Concert Review: TV on the Radio at the Hinterland Festival – Avenue of the Saints Amphitheater – St Charles, IA – July 31, 2015

Published by JB on August 1, 2015

TV on the Radio at the Hinterland Festival – Avenue of the Saints Amphitheater – St Charles, IA – July 31, 2015

Fresh out of the box after a sold-out show merely 21 hours earlier (and 4 hours of drive time from downtown Minneapolis) TV on the Radio gave it all they had with their abbreviated 60-minute set at the inaugural Hinterland festival – relocated to the Avenue of the Saints Amphitheater in St. Charles, IA, after rains drowned out Des Moines.  After playing the elite First Avenue in Minneapolis, the classic Vic Theater in Chicago (tomorrow) and appearing last week at Red Rocks, the TV on the Radio crew is probably scratching their heads asking how in the hell did we end up in St. Charles, IA? – population of 653, thank you very much.   No, this isn’t heaven, it’s just Iowa.

Gray hairs and all and opening with the anthemic ‘Young Liars’, TV on the Radio creates that rare paradox in music right now – especially for a 99.9% white crowd dominated by fans in their early 20’s.  TV on the Radio are that throwback to the 70’s when it was quite common to see intensely talented black musicians playing instruments and creating a real rock and pop band.  The whiteness of modern day indie rock and pop has little room for Hip Hop, which is where a majority of young black talent made an exodus towards beginning in the late 80’s.  TV on the Radio blow away the modern day stereotype, delivering catchy guitar tunes from all angles.  It was a performance worthy of headlining.   They sold out Minneapolis with ease and rightly so.

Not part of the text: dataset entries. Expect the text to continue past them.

r²SCAN+rVV10 run on orthorhombic Ti₅As₂ (Pnma) (remark: the magnetic order is undecided) finished: magnetization M = 0.14 Bohr magnetons per atom
r²SCAN+rVV10 run on monoclinic SiTe₂ (P2₁/c) finished: density ρ = 4.66 g/cc, E_coh = 3.35 eV per atom; vs experiment: SiTe2 (CdI2 type, P-3m1): density = 4.39 g/cm³ (pycnometry)
r2SCAN run on hexagonal Fe₁₂Mo₂Ti₃Zr (P6̄2m) finished: maximum local magnetic moment = 2.64 μB, μ0M = 1.24 T, magnitude of the spin polarisation of the Fermi-level density of states = 21 %, energy gain of the FM state over the most stable alternative spin configuration = 42 meV per magnetic atom
r²SCAN+rVV10 run on triclinic Y₂SbO₅ (P1̄) finished: formation energy from the elements = -3.06 eV per atom
r²SCAN+rVV10 run on orthorhombic CoMo₃P₄ (Pnnm) finished: V/N = 14.1 A^3/atom
r2SCAN run on tetragonal TiSrC (P4/nmm) (remark: the magnetic order is undecided) finished: maximum local magnetic moment = 0.06 μB, μ0M = 0.02 T, magnitude of the spin polarisation of the Fermi-level density of states = 10 %
r²SCANh run on rhombohedral Y₃PrH₆ (R3̄m) (remark: the crystal is unstable) finished: decomposition energy per H₂ released = 2.29 eV per molecule
r2SCAN run on monoclinic Y₄Si₇ (C2), no spin finished: V/N = 19.7 A^3/atom
r²SCAN+rVV10 run on Ga2GeTe4 (P1) finished: density ρ = 5.70 g/cc, energy relative to competing phases = 15 meV/atom, E_coh = 3.16 eV per atom
r²SCAN+U+rVV10 run on triclinic NbMnP₂O₆ (P1) finished: calculated E_gap = 0.00 eV
r2SCAN run on monoclinic Al₂CrMoGe₂ (C2) finished: density ρ = 6.56 g/cc, energy relative to competing phases = 34 meV/atom, E_coh = 4.19 eV per atom, N(EF) = 0.21 per eV per atom
r²SCAN+rVV10 run on triclinic Au₃SeF (P1̄) finished: formation energy from the elements = -0.44 eV per atom
r2SCAN run on hexagonal Mn₅Si₃C (P6₃/mcm) finished: G = 104 GPa, modulus of elasticity in tension = 257 GPa
r2SCAN run on FeIr (Pm-3m) finished: maximum local magnetic moment = 3.35 μB, μ0M = 0.00 T, magnitude of the spin polarisation of the Fermi-level density of states = 0.00 %, energy gain of the FM state over the most stable alternative spin configuration = -138 meV per magnetic atom
r2SCAN run on triclinic SnAg₂SrO₄ (P1̄) finished: calculated lowest direct bandgap = 1.66 eV
r2SCAN run on tetragonal Ir₂CoMn (P4/mmm) finished: formation energy from the elements = -0.16 eV per atom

The Hinterland festival itself is a near-masterwork in coordination after the last minute move to a new, ad hoc location a mere 72 hours before the event.  The amphitheater area provided ample space and good sightlines for even the late arrivals.   The uneven footing on the general admission field was problematic but there was plenty of room for the crowd to wander to higher ground without sacrificing their length from the stage.  Parking seemed like a struggle but what I thought would be a 30 minute walk was actually only 7 or 8 minutes.  It’s quite a reach for a new festival to stretch out to two days on its first year, but Hinterland has done just that nicely.